Please excuse the length of this post!
I'm building a fairly complex product that consists of the following:
- A Web Application
- A Web Server w/ PHP MVC Backend
- Mobile Apps (iOS, Android, Windows)
- A REST API Server (PHP)
- A DB Server (MySQL)
*Note, there are no frameworks in use and on occassion jQuery is used for simplicity.
My issue lies with the web app. Out of the entire application there are maybe a dozen pages that are actually served up by the web server with some data prepopulated. The pages have tabbed navigation where content/data is displayed. Those tab sections will all load dynamically if/when the user selects the tab. For performance reasons I cannot preload all of the data and only populate it when requested.

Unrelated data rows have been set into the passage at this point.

Estimated by a model fitted to DFT

F on Si's site next to interstitial Li in Si-I was studied in ML-predicted HSE06, where its binding energy for all-neutral constituents equals 1.56 eV.
The In_Hf substitutional defect and one Na atom in an interstitial position on neighbouring sites in polar orthorhombic HfO2 in Pca21 was studied in surrogate HSE06, where its association energy for In_Hf(-1) + Na_i(-1) → In_Hf–Na_i(-2) equals 0.34 eV.
A nearest-neighbor pair of substitutional Sc on the Hf sublattice and a Cd_Zr substitution in HfZrO4 in Pc (an ordered alloy) was studied in ML-estimated HSE06, where its equilibrium binding energy at the conduction band's bottom equals -0.24 eV.
Within ML-HSE06, the Ca_Mo substitutional defect with Nb occupying one Mo site as its nearest neighbour in bulk 2H-MoS2 is found to have a binding energy (positive if they attract) (Fermi level at the conduction band's bottom) of -0.96 eV.
Within estimated HSE06, a complex of one Ti atom in place of a host C atom and N occupying one Si site at nearest-neighbour separation in 4H-SiC in P63mc is found to have a fixed-charge binding energy for N_Si(+1) + Ti_C(+1) → N_Si–Ti_C(+2) of 1.63 eV.
Within ML-HSE06, the 1NN complex of one P atom in place of a host Ga atom with Hf at a site normally held by Ga in monoclinic Ga2O3 is found to have a pair binding energy at total charge +1 of 0.36 eV.
The nearest-neighbour configuration of substitutional P on the Al site and the Ag_Al substitutional defect in α-Al2O3 was studied in ML-estimated HSE06, where its binding energy for Ag_Al(-2) + P_Al(0) → Ag_Al–P_Al(-2) equals 0.5 eV.
O on the S sublattice directly beside Ag at a site normally held by Zn in cubic ZnS was studied in ML-HSE06, where its equilibrium binding energy at the conduction band's bottom equals 0.44 eV.
Within ML-HSE06, a complex of an empty O lattice site and Na at a site normally held by Zr at nearest-neighbour separation in monoclinic ZrO2 in P21/c is found to have a binding energy of the neutral pair of 7.31 eV.
Within surrogate HSE06, Sn on Zn's site next to interstitial Zn in wurtzite ZnO in P63mc is found to have a binding energy when E_F lies at the valence band's top of -1.9 eV.
A complex of substitutional P on the Ti sublattice and a vacant O site in anatase TiO2 was studied in ML-predicted HSE06, where its stabilization energy of the pair in P_Ti(-1) + v_O(+2) → P_Ti–v_O(+1) equals 0.76 eV.
Within surrogate HSE06, the nearest-neighbour pair of Cd substituting for Si and a single I atom replacing N in beta-Si3N4 is found to have a binding energy when E_F lies at mid-gap of 3.04 eV.
Within ML-predicted HSE06, Ni at a site normally held by Ga in the first coordination shell of a single Ba atom replacing Ga in wurtzite GaN in P63mc is found to have a neutral binding energy of 0.83 eV.
Within ML-HSE06, Mg occupying one Ga site immediately neighbouring Nb substituting for Ga in In0.5Ga0.5As, with In and Ga in alternate (001) planes (the real alloy is mostly random) is found to have a neutral binding energy of 0.61 eV.
Sc on Si's site next to interstitial K in alpha-quartz SiO2 in P3221 was studied in ML-HSE06, where its charge-conserving binding energy for Sc_Si(0) + K_i(+1) → Sc_Si–K_i(+1) equals 0.76 eV.
The 1NN complex of Ba on the Ge sublattice with a single N atom replacing O in α-quartz GeO2 was studied in ML-estimated HSE06, where its binding energy (positive if they attract) (Ba_Ge(+1) + N_O(+1) → Ba_Ge–N_O(+2)) equals 3.24 eV.
The 1NN complex of the Mg_Al substitutional defect with the I-on-N substitution in 2H-AlN was studied in ML-estimated HSE06, where its E_B (neutral) equals 4.76 eV.
A Sn atom occupying a Ge site next to an extra, interstitial Na atom in zinc-blende SiGe (an ordered alloy) was studied in ML-predicted HSE06, where its binding energy evaluated at the valence band's top equals 0.11 eV.
The Cu_B-K_i pair in cubic BAs was studied in surrogate HSE06, where its binding energy (positive if they attract) (Fermi level at the valence band's top) equals 0.39 eV.
Within ML-predicted HSE06, tin on the gallium site paired with interstitial hydrogen in zinc-blende GaP is found to have a binding energy (positive if they attract) (Fermi level at the valence band's top) of -0.41 eV.
A H_i interstitial beside Ba substituting for Ga in ZB GaAs was studied in ML-estimated HSE06, where its binding energy associated with Ba_Ga(0) + H_i(+1) → Ba_Ga–H_i(+1) equals 0.66 eV.
P at a site normally held by Te next to S substituting for Te in zinc-blende CdTe was studied in estimated HSE06, where its binding energy for P_Te(+1) + S_Te(0) → P_Te–S_Te(+1) equals 0.2 eV.
Within surrogate HSE06, the N_O-Co_i complex in cubic Sc2O3 is found to have a binding energy of the complex formed via N_O(-1) + Co_i(0) → N_O–Co_i(-1) of 0.35 eV.
Interstitial C next to interstitial O in C in Fd-3m was studied in surrogate HSE06, where its neutral complex dissociation energy equals 3.45 eV.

Currently all my requests to the API from the web app are routing through the webserver where my user session is stored.
This is what request cycle would look like.
- Web App User requests a page
- Web Server calls API and populates data from API response
- Web Server serves requested page
- Web App User clicks on a tab on the page, data must now be loaded
- Web App sends AJAX HTTP request to web server
- Web server calls API requesting/receiving data
- Web Server sends JSON back to AJAX call
- Web App populates data on the tab
My question is if this is too over-engineered. I know I could skip the webserver and just call the API, but being that the API has no session management, it doesn't seem to make sense. With each call to the API I need to know if the user is logged in to allow for post, put, or delete calls, so it doesn't seem right to skip the web server.
Am I going off track here or is this the recommended approach?